The numbers do not lie, but they do depend on the inputs. Use real quotes, not ballpark figures.

Frequently asked questions

Why shouldn't I compare loans by interest rate alone?

Interest rate sets your monthly payment, but total loan cost includes origination fees, discount points, closing costs, and PMI. A loan at 6.75% with $9,000 in closing costs can cost more over 10 years than a loan at 7% with $3,000 in closing costs. Total interest paid plus all upfront fees gives you the real number. Rate is one input, not the answer.

When does a 15-year mortgage beat a 30-year?

A 15-year wins when you plan to hold long term and can absorb the higher payment without straining cash flow. On a $280,000 balance, the 15-year at 6.5% costs roughly $249,000 less in total interest than a 30-year at 7.25%. But the monthly payment jumps from $1,910 to $2,439. If that $529 difference would prevent you from buying your next property, the 30-year is the better tool.

Are adjustable-rate mortgages ever a good choice?

ARMs make sense when your holding period is shorter than the fixed-rate window. A 5/1 ARM at 6.25% vs. a 30-year fixed at 7.25% saves roughly $200/month on a $300,000 loan for the first five years. If you sell or refinance before the adjustment hits, you capture the savings without the rate risk. Investors flipping within 3 to 5 years use ARMs this way regularly.

How do I compare a conventional loan to a DSCR loan?
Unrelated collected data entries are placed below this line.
Values estimated by a neural network (not first-principles results)

[ML-DFT-r2SCAN] AgHg2GaS4 (I-42m): Tr(κL)/3 of the isotopically pure material at 300 K (BTE, r2SCAN functional) = 0.45 W/m-K
[ML-r2SCAN+rVV10] lithium strontium gallium nitride (LiSrGaN2) (#12), temperature: 300: Tr(κL)/3 of the isotopically pure material at 300 K (BTE, r2SCAN functional) = 6.6 W/m-K
[ML-r2SCAN+rVV10] lead bismuth oxide (PbBi12O20) (#197): Tr(κL)/3 of the isotopically pure material at 300 K (BTE, r2SCAN functional) = 1.12 W/m-K
[ML-DFT-r2SCAN] calcium samarium osmium oxide (CaSm2OsO6) (#14), T/K = 300: lattice thermal conductivity without isotope scattering = 3.6 W/m-K
[ML-DFT-r2SCAN] thallium tetrafluoroborate (#62), T/K = 300: lattice thermal conductivity without isotope scattering = 0.55 W/m-K
[ML-DFT-r2SCAN] CsMgP2 (P21/c): Tr(κL)/3 of the isotopically pure material at 300 K (BTE, r2SCAN functional) = 1.67 W/m-K
[ML-DFT-r2SCAN] La4Sc4PW3S10Cl7 (P21/m), temperature: 300: Tr(κL)/3 of the isotopically pure material at 300 K (BTE, r2SCAN functional) = 1.68 W/m-K
[ML-DFT-r2SCAN] RbH2PO3S (#8), T/K = 300: lattice thermal conductivity without isotope scattering = 1.22 W/m-K
[ML-r2SCAN+U] Mn2InSbO6 (P1), at 300 K: lattice thermal conductivity without isotope scattering = 5.9 W/m-K
[ML-DFT-r2SCAN] ScAl7Ga8N16 (Cmc21), at 300 K: lattice thermal conductivity without isotope scattering = 80 W/m-K
[ML-DFT-r2SCAN] LuAP perovskite, T/K = 300: lattice thermal conductivity without isotope scattering = 10.9 W/m-K
[ML-DFT-r2SCAN] ordered Mg1.875Zn0.125C (#216), temperature: 300: Tr(κL)/3 of the isotopically pure material at 300 K (BTE, r2SCAN functional) = 6.7 W/m-K
[ML-DFT-r2SCAN] zinc gallium tantalum nitride (Zn2GaTaN4) (#31), T/K = 300: lattice thermal conductivity without isotope scattering = 44 W/m-K
[ML-r2SCAN+U] PuPb3W2O12 (P21/c), at 300 K: lattice thermal conductivity without isotope scattering = 1.13 W/m-K
[ML-DFT-r2SCAN] silver rhodium vanadium sulfide (Ag2RhV2S6) (#2): Tr(κL)/3 of the isotopically pure material at 300 K (BTE, r2SCAN functional) = 1.84 W/m-K
[ML-DFT-r2SCAN] hafnium zirconium palladium antimonide (HfZr2Pd4Sb4) (#121), T/K = 300: lattice thermal conductivity without isotope scattering = 7.5 W/m-K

monolayer GaSe on Pd(100) was studied in ML-r²SCAN+rVV10, where its energy per unit area to separate the interface into unrelaxed slabs equals 1.2 J m⁻². Within ML-r²SCAN+rVV10, monolayer SnO on NbN(100) is found to have an energy per unit area to separate the interface into unrelaxed slabs of 1.2 J m⁻².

Task: estimate the ML-r2SCAN result for GaZn4Sr2Si3 (space group No. 115).
Answer: plasma frequency 4.4 eV

Task: estimate the ML-r2SCAN+rVV10 result for Bi3TeSe3 (space group No. 11).
Answer: plasma frequency 3.8 eV

Q: What does ML-r2SCAN give for Mg2Au4Ba (space group No. 139)?
A: The plasma frequency is 4.7 eV.

Task: estimate the ML-r2SCAN result for Fe2CaGe2 (space group No. 12).
Answer: plasma frequency 2.0 eV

Conventional loans offer lower rates (often 0.5% to 1% lower) but require personal income documentation and count against your DTI. DSCR loans skip income verification and qualify on the property's rent, but charge higher rates and origination fees. Compare the total cost of each over your expected hold period. For investors maxing out conventional loan slots, DSCR is often the only path to the next property.

When is paying discount points worth it?

Divide the cost of the points by the monthly payment savings to find your breakeven in months. One point on a $300,000 loan costs $3,000 and typically lowers your rate by 0.25%, saving about $50/month. That is a 60-month breakeven. If you plan to hold longer than five years and will not refinance, buying the point pays off. If you might sell or refi sooner, skip it.

What is the opportunity cost of a higher monthly payment?

Every dollar locked into a higher mortgage payment is a dollar you cannot deploy elsewhere. If a 15-year loan costs $500 more per month than a 30-year, that is $6,000 per year not going toward a down payment on another rental. At a 10% return on invested capital, that $6,000 compounds to roughly $95,000 over 10 years. Cheap debt can be more valuable than no debt.

How do closing costs affect which loan is cheaper?

Closing costs are paid upfront and must be included in your total cost comparison. A loan with a 6.75% rate and $12,000 in closing costs vs. 7% with $4,000 in closing costs has an $8,000 head start to overcome through monthly savings. On a $280,000 loan, the lower rate saves about $47/month, taking 170 months (over 14 years) to break even. If you sell before that, the higher-rate loan was cheaper.

Should I compare loans based on APR or total cost?

APR folds origination fees and points into the rate, which helps for quick comparisons. But APR assumes you hold the loan to maturity, which most borrowers do not. A better approach is to calculate total cost over your actual expected hold period: monthly payments times months held, plus closing costs, minus remaining principal. That gives you the real cost of each loan for your specific timeline.